Why Do The Vampires in Sinners Play Irish Music?

Why Do The Vampires in Sinners Play Irish Music?

I am asked about my thoughts on the movie Sinners every few weeks. People just like you are wondering, why do the vampires in this movie play Irish music? Why is the villain Irish? Well, potato nation, the story, like most American stories, is complex. Is nuanced. But I will lay the answers out for you as plainly as I can. My name is Melanie Beth Curran, and I specialize in the collection and sharing of the music made by Irish people when they got to America. Because something very interesting happens when an Irish soul reaches these shores. Certain temptations arise. For the vampires in Sinners, those temptations got to the best of them. They became the white, extractive, culture less, unbound, insatiable colonial culture they were once suppressed by. And it doesn’t matter if you’re black or white, native, latino, asian. Anyone can become a folk music vampire. Let’s dig the potato field of the past, shall we? 

 

RESIST

The Irish Vampire in Sinners is an amalgamation, a mixture, a microcosmic representative of all the Irish waves of immigration which came to North America in the decades before the film’s central narrative. I’m talking the first wave, in the mid to late 1700s, constituted of protestant, Scotts-Irish planters, whose existence as colonial dogs in England’s Ulster Plantation was not as rosy as promised. A lot of these newcomers to America settled in Appalachia and the south. They are who many understand as the mountain people who brought traditional anglo Scotts and Irish music to the hills and the hollers. A darker side of their history is the way these newcomers involved themselves in owning plantations and enslaving African people and their descendants. An popular example of a Scotts-Irish plantation diva is Scarlett O’Hara, from Gone with The Wind, whose surname betrays her Irish origins.

----------

_REQUIRED TASKS_
[a] Consider the text on the vampires in Sinners and decide whether each statement agrees with it, replying yes or no and quoting the deciding words exactly: (i) the writer is asked for thoughts on the movie every few weeks; (ii) the first wave of Irish immigration took place in the late 1800s; (iii) it is possible for anyone to become a folk music vampire.
[b] According to the text on the vampires in Sinners, which popular example of a Scotts-Irish plantation diva is given?

_DATA SEGMENT_
----------

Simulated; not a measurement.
{"formula": "Rh4Sn3Te", "space_group": "Pm", "property": "optical response and colour of a metal", "method": {"name": "r²SCAN", "program": "dft", "known_error": "In our tests on 21 metals, its reflectance near 633 nm missed the measured one by 4 percentage points in the median, but by 19 to 28 in copper, TiN and AuAl₂, and in an earlier test by 38 in VN."}, "notes": ["The spectrum is that of independent particles, without local fields or spin–orbit coupling. The free electrons' damping isn't calculated, but taken as 0.1 eV. The transitions between bands are smeared by 0.1 eV, and their lifetimes, which would smooth peaks and dips, are left out.", "A reflectance is a flat surface's at normal incidence, and the colour is that of its mirror reflection in daylight. They and ε are means over polarisations. The film is free-standing and has that mean ε, and the sunlight is AM1.5G. The sphere is far smaller than the wavelength, and a value for a range is a mean over photon energy.", "The lowest plasmon is taken as the first energy at which ε₁ rises through zero with an ε₂ under 2, or under 5 if that zero is sharp. The strongest peak of energy loss can lie far higher. Over 8 eV ε₁ often grazes zero, so the plasmon can be many eV wide, and another zero could have counted. Its energy hasn't been tested against measurement."], "values": {"unscreened_plasma_energy_of_free_electrons_eV": 3.28, "least_unscreened_plasma_energy_over_polarisations_eV": 2.2, "polarisation_of_plasmon_and_onset": "in the direction in which the crystal conducts best", "lowest_plasmon_eV": 17.78, "interband_onset_eV": null, "reflectance_percent": {"450 nm": 48, "550 nm": 51, "633 nm": 53, "650 nm": 53}, "permittivity_at_633_nm": {"ε1": 5.3, "ε2": 23}, "interband_ε2": {"0.5 eV": 20, "0.75 eV": 21, "1 eV": 27, "1.25 eV": 27, "1.5 eV": 22, "2 eV": 22, "3 eV": 15, "5 eV": 11}, "colour_CIELAB": {"L*": 77, "a*": 1, "b*": 4, "C*": 4}, "sunlight_absorbed_by_an_opaque_piece_percent": 48, "daylight_through_a_10_nm_film_percent": 25, "width_of_hyperbolic_range_eV": 0.0, "absorption_of_a_small_sphere_in_water_um2_per_um3": {"400 to 700 nm": 13, "700 to 1350 nm": 3.9}, "mean_interband_ε2_from_800_to_2500_nm": 24}, "structure": {"cell": {"a": 5.849, "b": 3.893, "c": 6.553, "beta": 90.08}, "sites": [["Rh", "1a", 0, 0, 0], ["Rh", "1a", 0.4935, 0, 0.0922], ["Rh", "1b", 0.0127, 0.5, 0.5851], ["Rh", "1b", 0.5066, 0.5, 0.495], ["Sn", "1a", 0.3087, 0, 0.7085], ["Sn", "1a", 0.7959, 0, 0.3884], ["Sn", "1b", 0.7023, 0.5, 0.8783], ["Te", "1b", 0.1999, 0.5, 0.2101]], "relaxed_in": "r²SCAN", "starting_structure": "a guess, made by putting other elements into another crystal's structure, and relaxing or resizing it with learned potentials"}, "ground_state": {"method": "r²SCAN", "program": "dft", "energy_above_hull_meV_per_atom": 0, "magnetic_order": "none"}, "notes_on_the_results": {"notes": ["The free electrons' plasma energy is 3.28 eV (4.4 along b, 2.8 nearly perpendicular to the ab plane and 2.2 at 5° from a). The plasmon is given for light polarised in the direction in which the crystal conducts best. That polarisation's ε₁ first rises through zero at 0.70 eV, but with an ε₂ of 37 that is too damped to count as a plasmon. The lowest zero that is sharp, or has little loss, is the plasmon at 17.78 eV.", "Up to 8 eV, the mean ε₂ of the transitions between bands has a local peak of 28 at 1.2 eV. For light polarised in the direction in which the crystal conducts best, the ε₂ of the transitions between bands is already over 1 at 0.3 eV, the lowest energy that is looked at, so no onset is given. A clear window, in which it stays under 1 just above the plasmon, is looked for only where the plasmon lies under 5 eV.", "At 633 nm, by axis, ε is −1.8 + 19i along b, 2.9 + 32i at 10° from c and 15 + 16i nearly perpendicular to the bc plane. Depending on the polarisation, the reflectance runs from 45 to 60%, a contrast of 15 points.", "The absorption of a small sphere of it in water has no strong, clear peak between 0.5 and 5 eV, but rises to 45 μm² per μm³ by 5 eV. The sphere's plasmon needs ε₁ near −3.5 and a small ε₂.", "From 1.12 eV to 2.48 eV, ε₁ is negative for one polarisation and positive for another, and that is the widest of several such stretches. But to count as hyperbolic it has to be larger in size than ε₂ in both, and no such range is 0.05 eV wide. Within that stretch it comes nearest at 1.36 eV, where ε is −11 + 30i along b and 19 + 19i at 38° from a."]}, "run_times": {"this_property": ["r²SCAN single point with independent-particle optics (8 atoms, 400 k-points, 64 empty bands, k·p interpolation between the k-points): 25 min on 16 vCPUs (AMD EPYC)."]}}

----------

_RESULTS FOR THE EXERCISE_
[a]
(i) Yes: "I am asked about my thoughts on the movie Sinners every few weeks."
(ii) No: "the first wave, in the mid to late 1700s"
(iii) Yes: "Anyone can become a folk music vampire."

[b] Scarlett O'Hara, from Gone with The Wind.